# COMPLETE THE FOLLOWING
- a) Using the text on cloud analytics architecture, please answer these short questions, marking the answers in the same way.
(i) In the Sales analysis, what are the Facts?
(ii) Which option for building transformations does the writer rule out?
(iii) Which Attunity tool is named for moving data?
- b) Check each statement against the text on cloud analytics architecture. Reply yes if it agrees and no if it does not, and quote the exact words that decide it.
(i) Dimensional models usually contain every detailed transaction from the source.
(ii) In the long run, there are many advantages to centralizing ETL jobs in a specialized tool.
(iii) The Attunity tools offer only a narrow choice of ready connectors.

# TEXT UNDER STUDY
*** Begin section ***
Dimensional models are usually built on aggregate data rather than contain every detailed transaction from the source. Think of Sales analysis over the following hierarchies: Products, Sales channels, Customer Types, Locations, Time — These are Dimensions and sales transactions are Facts. In Dimensional model you analyze Facts over the combination of Dimensions. It is usual to have facts as daily (or hourly) summaries over lowest dimensional hierarchy levels. Dimensional concepts have been explained in great detail in a well-known book by Bill Inmon — the father of data warehousing [3].

The second capability is a proper data integration toolset that orchestrates all the data transformations. Centralizing ETL jobs in a specialized tool has many advantages over spreading across different systems in the long run. Technically you can build transformation even using shell scripts running Python, however, if you look at architectural concerns each of them will be negatively impacted so it’s not the way and I’m ruling that option out.

Cloud Analytics — Enterprise Level Non-Real Time Solution Conceptual Architecture

3.2. Technology Architecture

Attunity (Qlik) have developed a very niche product that gained popularity over recent years. It’s a set of tools to essentially move (Attunity Replicate) [4] and transform (Attunity Compose) the data [5]. These tools are standing out of others by intuitive interface, simplicity and wide range of ready connectors.
*** End section ***
# EXTRACTED DATA
*** Begin section ***
Relaxed structures: ZnAl

In ZnAl, one Zn atom in 16 was replaced by Mg, Cu or Cd. All runs used one cell of 32 atoms, in which the atoms and the lattice relaxed.

ZnAl (P4/mmm), relaxed in r2SCAN:
{"group": "P4/mmm", "cell": {"a": 2.805, "c": 3.895}, "sites": [["Al", "1d", 0.5, 0.5, 0.5], ["Zn", "1a", 0, 0, 0]]}

ZnAl (P4/mmm), relaxed in PBEsol:
{"group": "P4/mmm", "cell": {"a": 2.809, "c": 3.879}, "sites": [["Al", "1d", 0.5, 0.5, 0.5], ["Zn", "1a", 0, 0, 0]]}

ZnAl (P4/mmm), relaxed in HISS:
{"group": "P4/mmm", "cell": {"a": 2.813, "c": 3.978}, "sites": [["Al", "1d", 0.5, 0.5, 0.5], ["Zn", "1a", 0, 0, 0]]}

ZnAl (P4/mmm), relaxed in HSE06:
{"group": "P4/mmm", "cell": {"a": 2.832, "c": 3.976}, "sites": [["Al", "1d", 0.5, 0.5, 0.5], ["Zn", "1a", 0, 0, 0]]}

Mg substituting for Zn in ZnAl (P4/mmm), 1 in 16, relaxed in r2SCAN:
{"group": "I4/mmm", "cell": {"a": 7.95, "c": 15.718}, "sites": [["Al", "16n", 0, 0.2488, 0.3755], ["Al", "16n", 0, 0.2535, 0.1282], ["Mg", "2a", 0, 0, 0], ["Zn", "2b", 0, 0, 0.5], ["Zn", "4c", 0, 0.5, 0], ["Zn", "4d", 0, 0.5, 0.25], ["Zn", "4e", 0, 0, 0.2501], ["Zn", "8f", 0.25, 0.25, 0.25], ["Zn", "8h", 0.2499, 0.2499, 0.5]]}

Mg substituting for Zn in ZnAl (P4/mmm), 1 in 16, relaxed in PBEsol:
{"group": "I4/mmm", "cell": {"a": 7.973, "c": 15.617}, "sites": [["Al", "16n", 0, 0.2488, 0.3756], ["Al", "16n", 0, 0.2536, 0.1284], ["Mg", "2a", 0, 0, 0], ["Zn", "2b", 0, 0, 0.5], ["Zn", "4c", 0, 0.5, 0], ["Zn", "4d", 0, 0.5, 0.25], ["Zn", "4e", 0, 0, 0.2502], ["Zn", "8f", 0.25, 0.25, 0.25], ["Zn", "8h", 0.2499, 0.2499, 0]]}

Mg substituting for Zn in ZnAl (P4/mmm), 1 in 16, relaxed in HISS:
{"group": "I4/mmm", "cell": {"a": 7.98, "c": 16.007}, "sites": [["Al", "16n", 0, 0.249, 0.3753], ["Al", "16n", 0, 0.2528, 0.1278], ["Mg", "2a", 0, 0, 0], ["Zn", "2b", 0, 0, 0.5], ["Zn", "4c", 0, 0.5, 0], ["Zn", "4d", 0, 0.5, 0.25], ["Zn", "4e", 0, 0, 0.2503], ["Zn", "8f", 0.25, 0.25, 0.25], ["Zn", "8h", 0.249, 0.249, 0.5]]}

Mg substituting for Zn in ZnAl (P4/mmm), 1 in 16, relaxed in HSE06:
{"group": "I4/mmm", "cell": {"a": 8.022, "c": 16.043}, "sites": [["Al", "16n", 0, 0.2491, 0.3755], ["Al", "16n", 0, 0.2528, 0.1278], ["Mg", "2a", 0, 0, 0], ["Zn", "2b", 0, 0, 0.5], ["Zn", "4c", 0, 0.5, 0], ["Zn", "4d", 0, 0.5, 0.25], ["Zn", "4e", 0, 0, 0.2504], ["Zn", "8f", 0.25, 0.25, 0.25], ["Zn", "8h", 0.2493, 0.2493, 0.5]]}

Cu substituting for Zn in ZnAl (P4/mmm), 1 in 16, relaxed in r2SCAN:
{"group": "I4/mmm", "cell": {"a": 7.901, "c": 15.579}, "sites": [["Al", "16n", 0, 0.2467, 0.1228], ["Al", "16n", 0, 0.2512, 0.3756], ["Cu", "2a", 0, 0, 0], ["Zn", "2b", 0, 0, 0.5], ["Zn", "4c", 0, 0.5, 0], ["Zn", "4d", 0, 0.5, 0.25], ["Zn", "4e", 0, 0, 0.251], ["Zn", "8f", 0.25, 0.25, 0.25], ["Zn", "8h", 0.248, 0.248, 0]]}

Cu substituting for Zn in ZnAl (P4/mmm), 1 in 16, relaxed in PBEsol:
{"group": "I4/mmm", "cell": {"a": 7.904, "c": 15.537}, "sites": [["Al", "16n", 0, 0.2466, 0.1227], ["Al", "16n", 0, 0.2512, 0.3756], ["Cu", "2a", 0, 0, 0], ["Zn", "2b", 0, 0, 0.5], ["Zn", "4c", 0, 0.5, 0], ["Zn", "4d", 0, 0.5, 0.25], ["Zn", "4e", 0, 0, 0.251], ["Zn", "8f", 0.25, 0.25, 0.25], ["Zn", "8h", 0.248, 0.248, 0]]}

Cu substituting for Zn in ZnAl (P4/mmm), 1 in 16, relaxed in HISS:
{"group": "I4/mmm", "cell": {"a": 7.958, "c": 15.785}, "sites": [["Al", "16n", 0, 0.2466, 0.1231], ["Al", "16n", 0, 0.2511, 0.3759], ["Cu", "2a", 0, 0, 0], ["Zn", "2b", 0, 0, 0.5], ["Zn", "4c", 0, 0.5, 0], ["Zn", "4d", 0, 0.5, 0.25], ["Zn", "4e", 0, 0, 0.251], ["Zn", "8f", 0.25, 0.25, 0.25], ["Zn", "8h", 0.2475, 0.2475, 0]]}

Cu substituting for Zn in ZnAl (P4/mmm), 1 in 16, relaxed in HSE06:
{"group": "I4/mmm", "cell": {"a": 7.992, "c": 15.848}, "sites": [["Al", "16n", 0, 0.2464, 0.123], ["Al", "16n", 0, 0.2512, 0.3759], ["Cu", "2a", 0, 0, 0], ["Zn", "2b", 0, 0, 0.5], ["Zn", "4c", 0, 0.5, 0], ["Zn", "4d", 0, 0.5, 0.25], ["Zn", "4e", 0, 0, 0.251], ["Zn", "8f", 0.25, 0.25, 0.25], ["Zn", "8h", 0.2474, 0.2474, 0]]}

Cd substituting for Zn in ZnAl (P4/mmm), 1 in 16, relaxed in r2SCAN:
{"group": "I4/mmm", "cell": {"a": 7.959, "c": 15.745}, "sites": [["Al", "16n", 0, 0.2496, 0.3752], ["Al", "16n", 0, 0.2543, 0.1283], ["Cd", "2a", 0, 0, 0], ["Zn", "2b", 0, 0, 0.5], ["Zn", "4c", 0, 0.5, 0], ["Zn", "4d", 0, 0.5, 0.25], ["Zn", "4e", 0, 0, 0.2511], ["Zn", "8f", 0.25, 0.25, 0.25], ["Zn", "8h", 0.2456, 0.2456, 0.5]]}

Cd substituting for Zn in ZnAl (P4/mmm), 1 in 16, relaxed in PBEsol:
{"group": "I4/mmm", "cell": {"a": 7.982, "c": 15.62}, "sites": [["Al", "16n", 0, 0.2496, 0.3752], ["Al", "16n", 0, 0.2543, 0.1282], ["Cd", "2a", 0, 0, 0], ["Zn", "2b", 0, 0, 0.5], ["Zn", "4c", 0, 0.5, 0], ["Zn", "4d", 0, 0.5, 0.25], ["Zn", "4e", 0, 0, 0.251], ["Zn", "8f", 0.25, 0.25, 0.25], ["Zn", "8h", 0.2459, 0.2459, 0.5]]}

Cd substituting for Zn in ZnAl (P4/mmm), 1 in 16, relaxed in HISS:
{"group": "I4/mmm", "cell": {"a": 7.99, "c": 16.025}, "sites": [["Al", "16n", 0, 0.2497, 0.3752], ["Al", "16n", 0, 0.254, 0.1281], ["Cd", "2a", 0, 0, 0], ["Zn", "2b", 0, 0, 0.5], ["Zn", "4c", 0, 0.5, 0], ["Zn", "4d", 0, 0.5, 0.25], ["Zn", "4e", 0, 0, 0.2512], ["Zn", "8f", 0.25, 0.25, 0.25], ["Zn", "8h", 0.2456, 0.2456, 0.5]]}

Cd substituting for Zn in ZnAl (P4/mmm), 1 in 16, relaxed in HSE06:
{"group": "I4/mmm", "cell": {"a": 8.023, "c": 16.098}, "sites": [["Al", "16n", 0, 0.2497, 0.3752], ["Al", "16n", 0, 0.2539, 0.1281], ["Cd", "2a", 0, 0, 0], ["Zn", "2b", 0, 0, 0.5], ["Zn", "4c", 0, 0.5, 0], ["Zn", "4d", 0, 0.5, 0.25], ["Zn", "4e", 0, 0, 0.2513], ["Zn", "8f", 0.25, 0.25, 0.25], ["Zn", "8h", 0.2455, 0.2455, 0.5]]}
*** End section ***
# TASK-BY-TASK SOLUTIONS
- a)
(i) Sales transactions.
(ii) Using shell scripts running Python.
(iii) Attunity Replicate.

- b)
(i) No: "usually built on aggregate data rather than contain every detailed transaction from the source"
(ii) Yes: "Centralizing ETL jobs in a specialized tool has many advantages over spreading across different systems in the long run"
(iii) No: "wide range of ready connectors"